| Ryan Feyre
EASTHAMPTON – An official ribbon cutting was conducted on Sept. 6 to welcome students and staff to Mountain View, the city’s new school that houses pre-K-8 students and staff.
Fifth, sixth, seventh and eighth graders have been attending the new school since January, but Sept. 1 marked the first day for elementary school students, since the wings of the building that housed their classrooms were still under construction throughout the last school year.
The ribbon cutting ceremony was conducted in the middle school café and featured school and city officials, as well as key community members.
“We’re here this morning to celebrate the completion and opening of this beautiful new school and to recognize the efforts to so many that have been critical to the success of this project,” said Tom Brown, chair of the city’s School Building Committee.
Mountain View School consolidates students and staff from the three former elementary schools – Center, Pepin and Maple – as well as the White Brook Middle School. Construction of the new pre-K-8 school began in January 2020.
“It took everyone in this group; everyone in this room, everyone in this city, to pull off this project; this beautiful new school that you see for our city today,” said Brown.
The consolidation of the new school means that multiple principals helm the Mountain View building. Jill
Pasquini-Torchia is the head of the entire school; Judy Averill is the principal for preschool through second grade; Andrea McCallum is the principal for third, fourth and fifth grades; and Meredith Balise takes the principal role for sixth, seventh and eighth grades.
“They say it takes a village to raise a child,” School Committee Chairwoman Cynthia Kwiecinski said during the ceremony. “And that is exactly what the city of Easthampton did when they voted for this school.”

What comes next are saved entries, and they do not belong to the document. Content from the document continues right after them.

LiRu3Si2 (I4/mmm) | PBEsol, harmonic | lowest zone-centre optic phonon wavenumber calculated with PBEsol (negative when imaginary): 117 cm⁻¹ | GGA-PBEsol frequency of the top Gamma-point phonon excluding the LO shift: 514 cm⁻¹ | lowest phonon frequency at cell-doubling q-points (PBEsol, negative if imaginary): 66 cm⁻¹ | GGA-PBEsol frequency of the leading phonon instability (negative, 0 if absent): 0 cm⁻¹ | maximum phonon frequency (PBEsol): 515 cm⁻¹ | mean vibrational frequency calculated with the PBEsol functional: 271 cm⁻¹
AlCo2Na3O6 (C2/m) | PBEsol, harmonic | lowest zone-centre optic phonon wavenumber calculated with PBEsol (negative when imaginary): 196 cm⁻¹ | GGA-PBEsol frequency of the top Gamma-point phonon excluding the LO shift: 597 cm⁻¹ | lowest phonon frequency at cell-doubling q-points (PBEsol, negative if imaginary): 96 cm⁻¹ | GGA-PBEsol frequency of the leading phonon instability (negative, 0 if absent): 0 cm⁻¹ | maximum phonon frequency (PBEsol): 652 cm⁻¹ | mean vibrational frequency calculated with the PBEsol functional: 390 cm⁻¹
CsInO6Pb2 (C2/m) | PBEsol, harmonic | lowest zone-centre optic phonon wavenumber calculated with PBEsol (negative when imaginary): 29 cm⁻¹ | GGA-PBEsol frequency of the top Gamma-point phonon excluding the LO shift: 475 cm⁻¹ | lowest phonon frequency at cell-doubling q-points (PBEsol, negative if imaginary): 14 cm⁻¹ | GGA-PBEsol frequency of the leading phonon instability (negative, 0 if absent): 0 cm⁻¹ | maximum phonon frequency (PBEsol): 499 cm⁻¹ | mean vibrational frequency calculated with the PBEsol functional: 275 cm⁻¹
AgClCs2Te (P-6m2), element: Ag | PBEsol, harmonic | lowest zone-centre optic phonon wavenumber calculated with PBEsol (negative when imaginary): 42 cm⁻¹ | GGA-PBEsol frequency of the top Gamma-point phonon excluding the LO shift: 140 cm⁻¹ | lowest phonon frequency at cell-doubling q-points (PBEsol, negative if imaginary): 21 cm⁻¹ | GGA-PBEsol frequency of the leading phonon instability (negative, 0 if absent): 0 cm⁻¹ | maximum phonon frequency (PBEsol): 154 cm⁻¹ | mean vibrational frequency calculated with the PBEsol functional: 76 cm⁻¹
RbK3S2 (P-4m2), element: K | PBEsol, harmonic | lowest zone-centre optic phonon wavenumber calculated with PBEsol (negative when imaginary): 65 cm⁻¹ | GGA-PBEsol frequency of the top Gamma-point phonon excluding the LO shift: 184 cm⁻¹ | lowest phonon frequency at cell-doubling q-points (PBEsol, negative if imaginary): 37 cm⁻¹ | GGA-PBEsol frequency of the leading phonon instability (negative, 0 if absent): 0 cm⁻¹ | maximum phonon frequency (PBEsol): 223 cm⁻¹ | mean vibrational frequency calculated with the PBEsol functional: 117 cm⁻¹
Li3Mo2N4 (R-3m) | PBEsol, harmonic | lowest zone-centre optic phonon wavenumber calculated with PBEsol (negative when imaginary): 79 cm⁻¹ | GGA-PBEsol frequency of the top Gamma-point phonon excluding the LO shift: 752 cm⁻¹ | lowest phonon frequency at cell-doubling q-points (PBEsol, negative if imaginary): 41 cm⁻¹ | GGA-PBEsol frequency of the leading phonon instability (negative, 0 if absent): 0 cm⁻¹ | maximum phonon frequency (PBEsol): 752 cm⁻¹ | mean vibrational frequency calculated with the PBEsol functional: 452 cm⁻¹
sodium zinc antimonide (P6_3/mmc), element: Na | PBEsol, harmonic | lowest zone-centre optic phonon wavenumber calculated with PBEsol (negative when imaginary): -19 cm⁻¹ | GGA-PBEsol frequency of the top Gamma-point phonon excluding the LO shift: 221 cm⁻¹ | lowest phonon frequency at cell-doubling q-points (PBEsol, negative if imaginary): 27 cm⁻¹ | GGA-PBEsol frequency of the leading phonon instability (negative, 0 if absent): -19 cm⁻¹ | maximum phonon frequency (PBEsol): 235 cm⁻¹
Cs2F5Mn (P4/mmm) | PBEsol, harmonic | lowest zone-centre optic phonon wavenumber calculated with PBEsol (negative when imaginary): 50 cm⁻¹ | GGA-PBEsol frequency of the top Gamma-point phonon excluding the LO shift: 547 cm⁻¹ | lowest phonon frequency at cell-doubling q-points (PBEsol, negative if imaginary): 15 cm⁻¹ | GGA-PBEsol frequency of the leading phonon instability (negative, 0 if absent): 0 cm⁻¹ | maximum phonon frequency (PBEsol): 592 cm⁻¹ | mean vibrational frequency calculated with the PBEsol functional: 208 cm⁻¹
chromous orthosilicate (Fddd), element: Si | PBEsol, harmonic | lowest zone-centre optic phonon wavenumber calculated with PBEsol (negative when imaginary): 70 cm⁻¹ | GGA-PBEsol frequency of the top Gamma-point phonon excluding the LO shift: 936 cm⁻¹ | lowest phonon frequency at cell-doubling q-points (PBEsol, negative if imaginary): 99 cm⁻¹ | GGA-PBEsol frequency of the leading phonon instability (negative, 0 if absent): 0 cm⁻¹ | maximum phonon frequency (PBEsol): 1007 cm⁻¹ | mean vibrational frequency calculated with the PBEsol functional: 437 cm⁻¹
AlVO4 (I-4) | PBEsol, harmonic | lowest zone-centre optic phonon wavenumber calculated with PBEsol (negative when imaginary): 26 cm⁻¹ | GGA-PBEsol frequency of the top Gamma-point phonon excluding the LO shift: 1033 cm⁻¹ | lowest phonon frequency at cell-doubling q-points (PBEsol, negative if imaginary): 12 cm⁻¹ | GGA-PBEsol frequency of the leading phonon instability (negative, 0 if absent): 0 cm⁻¹ | maximum phonon frequency (PBEsol): 1066 cm⁻¹ | mean vibrational frequency calculated with the PBEsol functional: 436 cm⁻¹
S2TeTm2 (Immm) | PBEsol, harmonic | lowest zone-centre optic phonon wavenumber calculated with PBEsol (negative when imaginary): 34 cm⁻¹ | GGA-PBEsol frequency of the top Gamma-point phonon excluding the LO shift: 313 cm⁻¹ | lowest phonon frequency at cell-doubling q-points (PBEsol, negative if imaginary): 13 cm⁻¹ | GGA-PBEsol frequency of the leading phonon instability (negative, 0 if absent): 0 cm⁻¹ | maximum phonon frequency (PBEsol): 342 cm⁻¹ | mean vibrational frequency calculated with the PBEsol functional: 155 cm⁻¹
InO6Sr2Ta (I4/m) | PBEsol, harmonic | lowest zone-centre optic phonon wavenumber calculated with PBEsol (negative when imaginary): -81 cm⁻¹ | GGA-PBEsol frequency of the top Gamma-point phonon excluding the LO shift: 813 cm⁻¹ | lowest phonon frequency at cell-doubling q-points (PBEsol, negative if imaginary): -61 cm⁻¹ | GGA-PBEsol frequency of the leading phonon instability (negative, 0 if absent): -81 cm⁻¹ | maximum phonon frequency (PBEsol): 814 cm⁻¹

The $109 million project was crucial to embark on since the other schools were aging. According to Easthampton Superintendent Allison LeClair, the very first statement of interest for a new school building was filed with the Massachusetts School Building Authority (MSBA) in 2010. The statement was resubmitted and rejected every year until a K-8 project was accepted in 2014. LeClair added that discussions for a news school even began as far back as the late-1990s.
“It’s a perfect time to take a moment and reflect on everything that has been accomplished here, the end result made possible by commitment, hard work and passion of so many,” said Pasquini-Torchia. “Mountain View School represents a shared vision in which our schools are the heartbeat of our community, where all are accepted and able to authentically participate in learning in a setting that is welcoming, inclusive, and adaptive to the needs of all students.”
Other speakers at the ceremony included state Rep. Dan Carey and Jack McCarthy, the deputy chief executive officer and executive director of the Massachusetts School Buliding Authority. Carey said that he graduated from Easthampton High School in 2003 and was a former paraprofessional for White Brook Middle School. He also added that he served on the School Committee, School Building Committee and City Council for Easthampton.
“We know that education is the bedrock of the community,” said Carey. “We know how important education is to the people of Easthampton because there were so many people on those committees; there were so many people that went out and voted; there were so many people…helping us pay for this great building.”